Event date:
Jan 15 2021 11:30 am

Single-Point Sensing for Monitoring Performance of Old Buildings

Supervisor
Dr. Muhammad Hamad Alizai
Dr. Tariq M. Jadoon
Student
Ali Yousaf
Venue
Zoom Meetings (Online)
Event
MS Synopsis defense
Abstract
IoT based cyber-physical approach to monitoring the performance of buildings requires instrumenting physical processes with computers and networks for intelligent monitoring and control. Major silicon vendors and enterprises have been pursuing an intrusive cyber-physical strategy that assumes consumers will want to place computing devices everywhere for monitoring. While this strategy has some merit, as the cost of sensing devices decreases, it still comes with associated installation, maintenance, security, and privacy overhead, which is prohibitive in the context of developing countries both culturally and economically. Thus, we need to instigate alternative deployment strategies for our cyber-physical infrastructure that can mitigate the social and economic barriers of developing countries like Pakistan. We ask and investigate "How can we unobtrusively monitor the performance of old buildings?".

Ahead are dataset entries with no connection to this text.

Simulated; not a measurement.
{"formula": "TlTmSnBr6", "space_group": "P312", "property": "effective masses", "method": {"name": "r²SCAN+rVV10 without spin–orbit coupling or phonons, as the bare bands' conductivity masses, averaged over each edge's carriers at 300 K", "program": "Our DFT code and BoltzTraP2 26.3.1", "known_error": "Without spin–orbit coupling, masses in compounds of Tl, Pb, Bi, Po or At can be far off, and in our tests on two lead chalcogenides were about four times the measured ones or more."}, "notes": ["A carrier's mass is the harmonic mean over directions.", "The distance to the next band is the least at one k-point, among the states within 0.1 eV of the edge.", "Spin–orbit coupling on its heavy atoms can change the masses markedly.", "Real 4f levels, which are left out, can lie within the gap, and then take the place of a band edge.", "Coordinates of k are in the reciprocal axes of the conventional cell.", "The remaining notes are on the crystal's structure and ground state.", "Tm is calculated as trivalent, with its 4f electrons held in the core, so their moment and levels are left out. Its PAW file is pslibrary's, regenerated with an added f projector that was set by agreement with VASP.", "Tm's empty 4f level may really lie below the conduction band, and narrow the gap.", "The gap in r²SCAN+rVV10 is usually too narrow, unless a real 4f level lies inside it.", "With spin–orbit coupling a gap in r²SCAN+rVV10 is usually too narrow, so it needn't be nearer the real one than the gap without.", "The ground state's values with spin–orbit coupling are our DFT code's without it, plus the changes that VASP finds in r²SCAN, since our DFT code can't add it with our PAW files that hold 4f electrons in the core."], "caution": "The crystal's structure or ground state is in some doubt; see the notes after the results.", "values": {"electron_mass_mₑ": 1.3, "electron_masses_by_direction_mₑ": {"in the ab plane": 1.4, "along c": 1.1}, "electron_density_of_states_mass_mₑ": 2.2, "effective_density_of_conduction_states_at_300_K_per_cm3": 8.3e+19, "conduction_bottom_at": "near k = (0.65, −0.32, 0.05)", "distance_to_the_next_conduction_band_eV": 0.1, "hole_mass_mₑ": 2.7, "hole_masses_by_direction_mₑ": {"in the ab plane": 2.4, "along c": 3.6}, "hole_density_of_states_mass_mₑ": 2.6, "effective_density_of_valence_states_at_300_K_per_cm3": 1e+20, "valence_top_at": "Γ", "distance_to_the_next_valence_band_eV": 0.82}, "structure": {"cell": {"a": 7.438, "c": 6.764}, "sites": [["Tl", "1a", 0, 0, 0], ["Tm", "1d", "1/3", "2/3", 0.5], ["Sn", "1f", "2/3", "1/3", 0.5], ["Br", "6l", 0.0212, 0.3791, 0.2619]], "relaxed_in": "r²SCAN+rVV10", "starting_structure": "a calculated one from the Alexandria database"}, "ground_state": {"method": "r²SCAN+rVV10", "program": "our DFT code", "energy_above_hull_meV_per_atom": 33, "magnetic_order_without_4f_moments": "none"}, "notes_on_the_results": {"notes": ["The remaining notes are on the crystal's structure and ground state.", "The ground state's band edges weren't searched for again with spin–orbit coupling, so its gap with that may be too wide."]}, "run_times": {"this_property": ["Our DFT code, r²SCAN+rVV10 single point with band energies, 2 runs (9 atoms, 36 k-points): 10 s (bands at 1 k-point) and 20 s (bands at 33 k-points) on 4 vCPUs (Intel Xeon).", "Our DFT code, r²SCAN+rVV10 single point with band energies, 4 runs (9 atoms, 36 k-points): from 18 s (bands at 259 k-points) to 42 s (bands at 320 k-points) on 16 vCPUs (Intel Xeon), summing to 1.8 min.", "BoltzTraP2, band interpolation and Boltzmann transport (9 atoms, 4 bands, 444 irreducible k-points): 7 s on 4 vCPUs (AMD EPYC).", "Together these used 31 vCPU-minutes."]}}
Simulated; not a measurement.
{"formula": "K2EuMgSb2", "space_group": "Pmc2_1", "property": "Bader charges", "method": {"name": "r²SCAN+rVV10, with Bader's analysis of the density", "program": "our DFT code", "known_error": "In our tests on over 100 crystals, our DFT code's and VASP's mean charges of an element differed by 0.01 e in the median, and by about 0.3 e at most, in perchlorates, where our DFT code's match a calculation with all the electrons."}, "notes": ["Sites are numbered by element in the order of the structure's list, and are given only where an element's atoms differ by 0.05 e or more.", "A Bader charge is not an oxidation state: in a salt it's usually smaller, and in an alloy it also counts how the atoms share the space.", "Our own script averages the atoms' charges, and gives any maximum of the density on a bond between two like atoms of a non-metal or metalloid to those atoms.", "The values leave out spin–orbit coupling.", "The remaining notes are on the crystal's structure and ground state.", "r²SCAN can make the volume of a compound of divalent Eu 5% too small.", "r²SCAN puts europium's filled 4f states too high, so the real gap may be much wider than r²SCAN's.", "The ground state's two gaps alone don't show whether spin–orbit coupling has inverted the bands.", "r²SCAN+rVV10 can choose the wrong magnetic order, or give one to a crystal that really has none."], "caution": "The crystal's structure or ground state is in some doubt; see the notes after the results.", "structure": {"cell": {"a": 4.954, "b": 9.786, "c": 8.032}, "sites": [["K", "2a", 0, 0.1594, 0], ["K", "2b", 0.5, 0.0756, 0.304], ["Eu", "2a", 0, 0.4559, 0.3312], ["Mg", "2b", 0.5, 0.3263, 0.6747], ["Sb", "2a", 0, 0.1919, 0.581], ["Sb", "2b", 0.5, 0.3925, 0.0441]], "relaxed_in": "r²SCAN+rVV10", "starting_structure": "a calculated one, made by putting other elements into a structure from the Materials Project or the Crystallography Open Database and relaxing it with the learned potential PET-OMat"}, "values": {"mean_charges_e": {"K": 0.72, "Eu": 1.28, "Mg": 1.49, "Sb": -2.11}, "charges_of_unlike_sites_e": {"Sb1": -2.14, "Sb2": -2.08}, "mean_basin_volumes_Å3": {"K": 23.3, "Eu": 23.7, "Mg": 8.6, "Sb": 57.8}}, "ground_state": {"method": "r²SCAN+rVV10", "program": "our DFT code", "energy_above_hull_meV_per_atom": 1, "magnetic_order": "ferromagnetic", "kind_of_order_is_decided_in_this_method": false}, "notes_on_the_results": {"notes": ["The remaining notes are on the crystal's structure and ground state.", "The magnetic order is undecided, since the lowest states are too close to rank with confidence."]}, "run_times": {"this_property": ["Our DFT code, r²SCAN+rVV10 single point with Bader charges (12 atoms, 96 k-points, spin-polarised): 66 s on 16 vCPUs (Intel Xeon)."]}}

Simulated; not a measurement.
{"formula": "Mg2Pt9Ge", "space_group": "P4/mmm", "property": "band gap", "method": {"name": "HSE06, without phonons or spin–orbit coupling", "program": "dft", "known_error": "In our tests HSE06 closed several narrow gaps, of up to 0.3 eV, and an optical one of 0.75 eV. A zero can also be false where the real crystal has a lower symmetry."}, "structure": {"cell": {"a": 3.919, "c": 11.831}, "sites": [["Mg", "2g", 0, 0, 0.3349], ["Pt", "1c", 0.5, 0.5, 0], ["Pt", "2e", 0, 0.5, 0.5], ["Pt", "2h", 0.5, 0.5, 0.3332], ["Pt", "4i", 0, 0.5, 0.1669], ["Ge", "1a", 0, 0, 0]], "relaxed_in": "r²SCAN", "starting_structure": "a calculated one from the Alexandria database"}, "values": {"band_gap_eV": 0.0, "band_gap_with_spin_orbit_eV": null}, "ground_state": {"method": "r²SCAN", "program": "dft", "energy_above_hull_meV_per_atom": 27, "band_gap_eV": 0.0, "band_gap_with_spin_orbit_eV": 0.0, "magnetic_order": "none"}, "notes_on_the_results": {"notes": ["HSE06 with spin–orbit coupling wasn't run, since so plain a metal would have no gap with it either."]}, "run_times": {"this_property": ["HSE06 single point with band energies (12 atoms, 147 k-points, bands at 12 k-points): 83 s on 16 vCPUs (Intel Xeon)."]}}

We propose a single-point sensing technique around the concept of infrastructure mediated sensing. This technique employs only a single sensor at a strategic location to fingerprint consumption points through discernable signatures of signal variations generated in supply lines when consumption is triggered. Different appliances/fixtures induce different signal (electricity) or pressure (gas, water) variations in supply lines due to differences in their mechanical design and consumption, as much as the same types of appliances can be differentiated due to their relative location in the topology. We can use machine learning to label these patterns of variations with their corresponding consumption points and measure consumption. This sensing technique is particularly suited for developing countries as its primary goal is to reduce economic, privacy, installation, and maintenance barriers to adoption by reducing the cost and the complexity of deploying and maintaining a sensing infrastructure.